They opened with movement from "Pres-ent," a duo by Efrain Amaya, It was the perfect piece to open the program, warm and inviting, a good chance for the musicians and the audience to warm up to each other. It sounded like music from a French movie from the 60s, and you know how I love those movies (and that kind of music). Amaya wrote some glamorous moments for each of the players, which Jutt and Johnson played with aplomb.


Jutt played "Fantasia #12" for solo flute by Telemann. She described the piece as a "mini masterpiece." She did an expert job at delineating the harmonic changes. The second movement was my favorite, she played it with such imagination that I could hear the orchestra playing under her.
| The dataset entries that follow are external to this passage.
In -10.156 -7.618 -17.43
O -16.578 -14.266 -16.659
O -13.894 -11.125 -16.659
O -8.815 -9.189 -16.658
O -16.203 -18.89 -16.578
O -14.266 -16.659 -16.578
O -11.127 -11.58 -16.578
O -18.89 -16.578 -16.204
O -13.812 -13.893 -16.205
O -11.58 -8.814 -16.204
In -12.696 -17.43 -15.236
In -15.235 -15.236 -15.236
In -17.774 -13.041 -15.235
In -12.697 -12.351 -15.236
In -10.158 -10.157 -15.235
In -7.618 -7.963 -15.235
O -13.811 -18.971 -14.268
O -16.659 -16.578 -14.267
O -11.582 -13.893 -14.267
O -8.735 -11.499 -14.266
O -13.811 -8.814 -14.267
O -11.125 -16.659 -13.893
O -16.204 -13.813 -13.893
O -14.268 -11.581 -13.893
O -9.188 -8.734 -13.892
O -11.124 -6.503 -13.893
O -13.893 -16.204 -13.812
O -18.971 -14.268 -13.812
O -8.815 -14.267 -13.81
O -11.5 -11.126 -13.813
O -6.421 -9.189 -13.811
In -15.235 -17.775 -13.041
In -10.158 -12.696 -13.04
In -17.43 -15.236 -12.696
In -12.352 -15.236 -12.696
In -13.041 -10.158 -12.696
In -7.962 -10.157 -12.696
In -2.884 -10.157 -12.696
In -12.351 -5.079 -12.697
In -10.156 -17.775 -12.351
In -15.236 -12.697 -12.351
In -5.079 -12.696 -12.351
In -10.156 -7.618 -12.351
O -11.499 -19.345 -11.581
O -8.814 -16.204 -11.58
O -13.893 -14.267 -11.58
O -16.578 -11.126 -11.58
O -6.421 -11.125 -11.579
O -11.498 -9.189 -11.581
O -8.814 -6.047 -11.58
O -11.126 -13.813 -11.499
O -19.346 -11.581 -11.499
O -9.189 -11.581 -11.498
O -14.267 -8.734 -11.499
O -4.11 -8.734 -11.5
O -6.046 -6.502 -11.499
O -11.125 -3.655 -11.5
O -11.58 -16.578 -11.126
O -16.659 -13.893 -11.125
O -6.502 -13.893 -11.124
O -13.812 -11.5 -11.126
O -3.656 -11.499 -11.125
O -8.732 -8.815 -11.125
O -11.579 -6.421 -11.126
In -7.617 -17.43 -10.156
In -10.157 -15.236 -10.157
In -12.696 -13.041 -10.157
In -17.775 -12.351 -10.156
In -7.617 -12.351 -10.156
In -15.235 -10.157 -10.157
In -10.156 -10.156 -10.156
In -5.079 -10.156 -10.157
In -12.696 -7.962 -10.158
In -2.539 -7.962 -10.158
In -7.617 -7.272 -10.156
In -10.156 -5.078 -10.157
In -5.078 -5.078 -10.157
In -12.696 -2.884 -10.158
O -8.734 -13.893 -9.188
O -11.58 -11.499 -9.189
O -16.658 -8.815 -9.188
O -6.501 -8.813 -9.188
O -13.811 -6.421 -9.189
O -3.654 -6.42 -9.189
O -8.734 -3.735 -9.188
O -9.188 -16.659 -8.814
O -14.267 -13.811 -8.814
O -16.204 -11.58 -8.813
O -6.047 -11.579 -8.814
O -11.124 -8.732 -8.815
O -0.968 -8.733 -8.815
O -9.188 -6.5 -8.813
O -11.499 -14.266 -8.734
O -8.814 -11.125 -8.732
O -13.892 -9.189 -8.734
O -3.736 -9.188 -8.734
O -6.42 -6.046 -8.732
O -11.5 -4.109 -8.734
O -8.815 -0.968 -8.733
In -10.157 -12.696 -7.962
In -15.234 -7.618 -7.963
In -5.078 -7.616 -7.962
In -10.158 -2.539 -7.962
In -7.962 -15.235 -7.617
In -17.43 -10.156 -7.618
In -12.351 -10.156 -7.618
In -7.272 -10.155 -7.617
In -7.963 -5.077 -7.616
In -2.884 -5.077 -7.617
In -10.156 -7.617 -7.273
In -5.079 -2.539 -7.272
O -13.893 -11.125 -6.503
O -8.813 -9.187 -6.501
O -11.499 -6.046 -6.502
O -1.342 -6.046 -6.502
O -6.421 -4.109 -6.5
O -9.188 -13.812 -6.421
O -11.124 -11.579 -6.421
O -6.046 -8.732 -6.42
O -4.11 -6.501 -6.42
O -9.189 -3.654 -6.42
O -6.502 -11.499 -6.047
O -11.579 -8.813 -6.047
O -8.733 -6.42 -6.045
O -3.655 -3.735 -6.047
O -6.503 -1.342 -6.046
In -12.696 -12.351 -5.079
In -10.156 -10.156 -5.079
In -5.078 -10.156 -5.078
In -7.617 -7.962 -5.077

Johnson played "All the Pretty Little Horses," a piece for solo cello by Laura Schwendinger. It's a free-form arrangement of the American folk song with inventive writing for the cello, using a number of extended techniques. Trace played it so it all held together and made sense.


The centerpiece of the program was a duo by Heitor Villa Lobos, "The Jet-Whistle." Jutt described it as "melodic, improvised-sounding, expressive." It had lovely interplay between the two instruments. They played it with a great sense of rubato. Villa Lobos utilized the extreme ends of the range of each instrument in the first movement, and it was a treat to hear them playing with such a broad range of colors.


The second movement was tender and haunting with a delicious feeling of elasticity. The third movement had a swagger, a little cockiness, and some wildly virtuosic writing for the flute. Villa Lobos wrote some non-melodic blowing effects near the end of the movement to invoke the title's jet-whistle. Jutt went totally for broke.


Here's a performance of the piece from 2015:


















The final piece was "The Emperor and the Birds of Paradise" for flute and reciter by Alan Ridout. I was sure that the Villa Lobos would be my favorite piece on the program (I'm a fan of his), but this piece ended up being my favorite, it was charming. It was a fairy tale, imaginatively set by Ridout with evocative writing for the flute which Jutt played with a delightful sense of drama. Johnson was the narrator, he read his part in a sweet, direct way, without a lot of fol-de-rol. It had a surprise ending. I like a surprise ending, if it's done well.